Fander Falconi, the country’s foreign minister, resigned yesterday after President Correa criticized his handling of negotiations to wrestle money from foreign governments interested in preserving a swath of virgin forests along the Amazon River.
Falconi was the 3rd government official to quit over a plan to seek international donations of $3 billion over the next decade to keep an estimated 900 million barrels of heavy crude oil under the ground in the remote Yasuni National Park.
International news reports have said prospective donors have demanded some control over how the money is spent and asked Ecuador to expand the amount of land protected from development under the initiative.
Correa blasted the international community Saturday, calling their conditions to preserve the Amazon an ”unacceptable” and ”embarrassing” affront to Ecuador’s sovereignty.
”If they don’t accept our conditions, they can keep their money and we’ll drill,” Correa said in his weekly radio address.
Two members of a three-man government committee appointed to oversee the Yasuni fund resigned on Monday over the comments, followed by Falconi on Tuesday, according to the New York Times.
Correa has set a June deadline for the Yasuni initiative to be implemented.
Ecuador, a member of OPEC, depends on oil for a third of its national budget. The oil fields in Yasuni represent 20 percent of the country’s crude oil reserves.
Falconi is one of the founders of Correa’s Alianza Pais party. He served for more than two years as Correa’s third foreign minister.
This international controversy comes on the heels of Correa’s closure of a regional television station that has been critical of his presidency, a growth in the country’s unemployment rate to 7.9 percent and growing international and Latin American concern over Ecuador’s ties to the repressive government of Iran.

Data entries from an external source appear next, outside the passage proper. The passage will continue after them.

DFT results

According to r2SCAN+rVV10, a FeNi3(110)/ScPtSb(110) junction (remark: this method failed a lab check: work of separation) has an interface separation energy of 3.12 J/m².

According to r2SCAN+rVV10, a CuInSe2(110)/BaZnF4(010) junction has an interface separation energy of 0.57 J/m², a minimum atom–atom distance between film and substrate of 2.25 Å and an interface dipole barrier of 0.93 eV.

At the r2SCAN+rVV10 level, a ZnTe(110)/Bi2Sn2O7(110) junction shows an interface separation energy of 0.39 J/m², a minimum atom–atom distance between film and substrate of 1.97 Å and an interface dipole barrier of 1.03 eV.

At the r2SCAN+rVV10 level, a Ni3C(01-12)/SnS(100) junction (remark: this method failed a lab check: work of separation) shows an interface separation energy of 2.36 J/m².

According to r2SCAN+rVV10, I4/mcm Zr2Si(101) on Pna21 CdP2(100) (remark: this method failed a lab check: work of separation) has an interface separation energy of 1.85 J/m².

According to r2SCAN+rVV10, an AlB2-type YSi2(11-20)/NbAs2(20-1) junction has an interface separation energy of 1.46 J/m², a minimum atom–atom distance between film and substrate of 2.35 Å and a work function difference (YSi2 minus NbAs2) of -1.27 eV.

According to r2SCAN+rVV10, the LaPO4(010)–Ir(111) interface (remark: this method failed a lab check: a work of adhesion's change between two substrates) has a work of interfacial separation per unit area of 0.64 J/m², an adhesion energy Wad (capped at twice the metal's surface energy) of 0.64 J/m² and a contact angle θ of 141 °.

At the r2SCAN+rVV10 level, a GaSb(110)/rhombohedral LaAlO3(11-20) junction shows an interface separation energy of 0.73 J/m², a minimum atom–atom distance between film and substrate of 1.94 Å and an interface dipole barrier of 0.91 eV.

At the r2SCAN+rVV10 level, a HoMg(100)/Cu3TaTe4(100) junction (remark: this method failed a lab check: work of separation) shows an interface separation energy of 1.91 J/m².

At the r2SCAN+rVV10 level, a Cu(100)/BaWO4(001) junction (remark: this method failed a lab check: work of separation) shows an interface separation energy of 0.71 J/m².

At the r2SCAN+rVV10 level, a TiSi2(001) (Fddd)/PbI2(0001) [4H polytype] junction (remark: this method failed a lab check: work of separation) shows an interface separation energy of 0.56 J/m².

At the r2SCAN+rVV10 level, Pna21 BeSiN2(010) on P-1 CaGe2O5(100) shows an interface separation energy of 1.51 J/m², a minimum atom–atom distance between film and substrate of 1.66 Å and an interface dipole barrier of 0.83 eV.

Lastly, international business, legal and political observers are still shocked by the bribery scandal that rocked the Correa administration this last year and caused the judge in a case accusing Chevron of oil pollution to unexpectedly resign. It is widely believed that Ecuador’s judicial system is corrupt and that the new judge–who serves at the pleasure of President Correa–will find Chevron guilty of $27 billion in damages in Ecuador in a decade-long legal battle from when Texaco (later acquired by Chevron) operated as a minority partner with state-owned Petroecuador. Chevron is expected to appeal the monetary judgement, anticipated in the coming months, to an unbiased international court and win where the rule of law prevails, leaving the Correa administration and its justice system further tarnished.